Maybe it’s the invention of software that can translate metars into “plain English” that has caused such befuddlement among would-be airline pilots. Still, with a little practice metars aren’t hard to grasp – and being able to do so could save your bacon if you’re staring down an un-translated report and need to make a go/no-go decision in marginal weather.
First things first: A metar is a weather report issued near the end of each hour, while a SPECI is a special metar that alerts pilots of new hazards, such as thunderstorms or low ceilings and visibility that arise during the hour.
Metar information is always given in a specific order, and that’s key to understanding how to read one, especially when they get complicated. (It’s also important to realize that if data is missing, such as the altimeter setting, for example, it will simply be omitted.)
The order in which metar data is given is: Where; When; Wind; Visibility; Significant Hazards; Clouds; Temp/Dew Point; Altimeter Setting; and Remarks.
Let’s break down each of these in the following Metar:
METAR KABC 121755Z AUTO 21016G24KT 180V240 1SM R11/P6000FT -RA BR BKN015 OVC025 06/04 A2990 RMK A02 PK WND 20032/25
KABC is the airport identifier. All controlled airports in the continental U.S. begin with the letter K.

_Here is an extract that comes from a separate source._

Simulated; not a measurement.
{"formula": "Bi3ScS6", "space_group": "P2_1/m", "property": "Seebeck coefficient against doping and temperature", "of": {"carriers": "holes"}, "method": {"name": "Boltzmann equation at a constant relaxation time, on HSE06's bands with spin–orbit coupling, as our own script fitted them to its levels and r²SCAN's", "program": "The DFT code and BoltzTraP2 26.3.1", "known_error": "In our tests on 16 doped crystals with gaps under 1 eV in r²SCAN, it missed 66 measured coefficients by 20 μV/K in the median, and nine in ten by under 70."}, "notes": ["BoltzTraP2 interpolated the bands from 173 k-points that symmetry leaves distinct, and misses further points near the edges by about 1 meV.", "Each mass is that of one parabolic band with as many holes and the same conductivity or Seebeck coefficient. Those are of the holes alone, and count the undoped crystal's own among them.", "The values without an axis are for grains of all orientations side by side. In so low a symmetry the axes are the conductivity's principal ones, which are found anew at each doping and temperature.", "While one sign of carrier conducts, the coefficient depends on how the relaxation time changes with energy, and not on its length. The second set of values has scattering in proportion to the density of states, which in doped crystals missed measurements by more, nearly always falling short, and sometimes had the wrong sign.", "The highest power factor is sought among the dopings of 10¹⁷ to 10²¹ per cm³ that give the coefficient the carriers' own sign, and leave the Fermi level within 0.5 eV of the gap.", "Doping only moves the Fermi level in the static crystal's bands, which is crude at 10²¹ per cm³. Phonon drag and polarons are left out, and whether the crystal can be so doped or so heated isn't calculated.", "The remaining notes are on the crystal's structure and ground state.", "Without spin–orbit coupling, the gap in r²SCAN+rVV10 of a compound of Pb, Bi or Po can be far wider than the real one, as it is in PbTe and Bi₂Te₃.", "With spin–orbit coupling a gap in r²SCAN+rVV10 is usually too narrow, so it needn't be nearer the real one than the gap without."], "caution": "Some of these results are doubtful; see the notes after them.", "structure": {"cell": {"a": 11.272, "b": 3.857, "c": 11.419, "beta": 103.52}, "sites": [["Bi", "2e", 0.088, 0.25, 0.1649], ["Bi", "2e", 0.3464, 0.25, 0.9143], ["Bi", "2e", 0.8039, 0.25, 0.5087], ["Sc", "2e", 0.4669, 0.25, 0.3221], ["S", "2e", 0.0372, 0.25, 0.3814], ["S", "2e", 0.0751, 0.25, 0.8961], ["S", "2e", 0.4037, 0.25, 0.5437], ["S", "2e", 0.5658, 0.25, 0.8749], ["S", "2e", 0.6855, 0.25, 0.2462], ["S", "2e", 0.7151, 0.25, 0.7014]], "relaxed_in": "r²SCAN+rVV10", "starting_structure": "a calculated one from the Alexandria database"}, "values": {"net_doping_per_cm3": [1e+18, 1e+19, 1e+20, 1e+21], "seebeck_coefficient_microvolt_per_K": {"300 K": [508, 312, 134, 46], "600 K": [604, 406, 217, 87], "900 K": [593, 469, 277, 120]}, "seebeck_coefficient_with_scattering_by_density_of_states_microvolt_per_K": {"300 K": [449, 255, 83, -4], "600 K": [538, 340, 151, 41], "900 K": [486, 400, 209, 76]}, "seebeck_coefficient_by_axis_microvolt_per_K": {"best conducting": {"300 K": [496, 300, 119, 71], "600 K": [631, 434, 247, 116], "900 K": [656, 504, 312, 144]}, "second": {"300 K": [514, 318, 144, 18], "600 K": [575, 377, 185, 54], "900 K": [545, 430, 236, 91]}, "third": {"300 K": [521, 325, 146, 14], "600 K": [605, 407, 214, 47], "900 K": [544, 454, 260, 83]}}, "conductivity_over_relaxation_time_1e18_per_ohm_m_s": {"300 K": [0.024, 0.23, 2.2, 11], "600 K": [0.018, 0.18, 1.7, 11], "900 K": [0.016, 0.15, 1.4, 11]}, "conductivity_over_relaxation_time_by_axis_1e18_per_ohm_m_s": {"best conducting": {"300 K": [0.03, 0.29, 2.5, 18], "600 K": [0.021, 0.21, 2.0, 18], "900 K": [0.021, 0.2, 1.9, 18]}, "second": {"300 K": [0.024, 0.24, 2.2, 8.3], "600 K": [0.02, 0.2, 1.7, 7.7], "900 K": [0.015, 0.13, 1.2, 7.0]}, "third": {"300 K": [0.017, 0.17, 1.7, 7.1], "600 K": [0.014, 0.14, 1.4, 7.0], "900 K": [0.012, 0.11, 1.1, 6.5]}}, "undoped_seebeck_coefficient_microvolt_per_K": {"600 K": -260, "900 K": -173}, "undoped_seebeck_coefficient_with_scattering_by_density_of_states_microvolt_per_K": {"600 K": -479, "900 K": -324}, "undoped_seebeck_coefficient_by_axis_microvolt_per_K": {"best conducting": {"600 K": -587, "900 K": -429}, "second": {"600 K": 15, "900 K": 48}, "third": {"600 K": 93, "900 K": 77}}, "undoped_conductivity_over_relaxation_time_1e18_per_ohm_m_s": {"600 K": 0.00013, "900 K": 0.0069}, "undoped_conductivity_over_relaxation_time_by_axis_1e18_per_ohm_m_s": {"best conducting": {"600 K": 0.00019, "900 K": 0.0098}, "second": {"600 K": 0.00011, "900 K": 0.0067}, "third": {"600 K": 8.7e-05, "900 K": 0.0041}}, "undoped_carriers_of_each_sign_per_cm3": {"600 K": 2600000000000000.0, "900 K": 1.7e+17}, "fermi_level_below_the_valence_band_top_eV": {"300 K": [-0.09, -0.03, 0.05, 0.23], "600 K": [-0.24, -0.12, 0.01, 0.21], "900 K": [-0.42, -0.24, -0.05, 0.19]}, "conductivity_mass_in_electron_masses": {"300 K": [1.2, 1.2, 1.3, 2.6], "600 K": [1.5, 1.5, 1.6, 2.6], "900 K": [1.9, 1.9, 2.0, 2.7]}, "seebeck_mass_in_electron_masses": {"300 K": [1.1, 1.1, 1.1, 1.5], "600 K": [1.2, 1.2, 1.2, 1.5], "900 K": [1.3, 1.3, 1.3, 1.5]}, "highest_power_factor_over_relaxation_time_1e10_W_per_m_K2_s": {"300 K": 3.9, "600 K": 8.9, "900 K": 15}, "doping_at_that_power_factor_per_cm3": {"300 K": 8e+19, "600 K": 2e+20, "900 K": 7e+20}, "seebeck_coefficient_at_that_power_factor_microvolt_per_K": {"300 K": 150, "600 K": 154, "900 K": 143}, "gap_of_these_bands_eV": 1.07}, "ground_state": {"method": "r²SCAN+rVV10", "program": "dft", "energy_above_hull_meV_per_atom": 84, "magnetic_order": "none"}, "notes_on_the_results": {"notes": ["The bands are r²SCAN's, corrected by a fit to HSE06's own levels at 36 k-points. Near the edges the fit misses a point that is left out of it by about 5 meV, on average.", "The bands have a gap of 1.07 eV, against a gap of 0.77 eV in r²SCAN with spin–orbit coupling.", "Within 0.3 eV of their top, the valence bands have maxima at the zone-boundary point k = (0.5, 0, 0) (one valley) and at a point near k = (0.5, 0.11, 0) (2 valleys, 0.22 eV lower). Here k is in the reciprocal axes of the conventional cell. Valleys with a barrier of under 15 meV between them count as one.", "The undoped crystal's own electrons and holes change the coefficient by 10 μV/K or more up to 10¹⁸ per cm³ at 900 K, and the second set's often at heavier doping and lower temperature too. Those values hang on the gap, and on giving electrons and holes the same relaxation time.", "The undoped values hang on the gap, and the coefficient above all on the assumption that electrons and holes have the same relaxation time. At 600 K they hold only for a perfect crystal, since a real one's defects can outnumber so few carriers. At 600 K the coefficient can be tens of μV/K off, since the sums count no state over 18 kT from the Fermi level. At 300 K the gap is too wide for the sums to give them."]}, "run_times": {"this_property": ["r²SCAN single point (20 atoms, 20 k-points): 15 s on 4 vCPUs (AMD EPYC).", "r²SCAN single point (20 atoms, 90 k-points): 12 s on 16 vCPUs (AMD EPYC).", "r²SCAN single point with band energies, 2 runs (20 atoms, 20 k-points): 16 s (bands at 33 k-points) and 17 s (bands at 73 k-points) on 16 vCPUs.", "r²SCAN+SOC single point with band energies, 6 runs (20 atoms, 20 k-points): from 14 s (bands at 9 k-points) to 1.8 min (bands at 58 k-points) on 16 vCPUs, summing to 6.8 min.", "Gaussian-process model of a hybrid's correction to the bands, 3 runs: 1 to 2 s each on 4 vCPUs (AMD EPYC), summing to 4 s.", "HSE06+SOC single point with band energies, 5 runs (20 atoms, 15 k-points, bands at 6 k-points, light settings): 1.9 to 2.8 min each on 32 vCPUs (Intel Xeon), summing to 12 min.", "BoltzTraP2, band interpolation and Boltzmann transport (20 atoms, 12 bands, 173 irreducible k-points): 3 s on 4 vCPUs (AMD EPYC).", "BoltzTraP2, band interpolation and search for valleys (20 atoms, 12 bands, 173 irreducible k-points): 2 s on 4 vCPUs (AMD EPYC).", "Together these used 8.3 vCPU-hours."]}}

All dates and times are UTC using the 24-hour clock. The first two digits are the day (sorry, you have to know the month) and the last four are the time, followed by a Z to indicate UTC (“Zulu” time). In this example, it’s the 12th day of the month and the time of the observation was 17:55 UTC.
(NOTE: The word AUTO simply tells us this is an automatic observation with no human intervention. If it said COR instead, that would mean it is a corrected observation. If a human performed the observation, it wouldn’t say anything.)
The wind is given in tens of degrees from true north with the next two digits telling us is the speed in knots. G means gusts to whatever max speed, and V means variable by 60 degrees or more for winds that are greater than 6 knots (the term VRB will be used for variable winds 6 knots or less). So in this example, the wind is blowing from 210 degrees at 16 knots with peak gusts to 24 knots. The winds are also variable from 180 degrees to 240 degrees.
Visibility is given in statute miles and fractions, with spaces between numbers denoting fractions. In our example the vis is 1 statute mile. If the visibility is 1 mile or less or the runway visual range is 6,000 feet or less, the RVR will also be given. In this example, the RVR for Runway 11 is reported as 6,000 feet (an M or P will be affixed to tell us whether the value is lower or higher than reportable RVR; a V will be used if the RVR is variable, e.g. 2000V4000).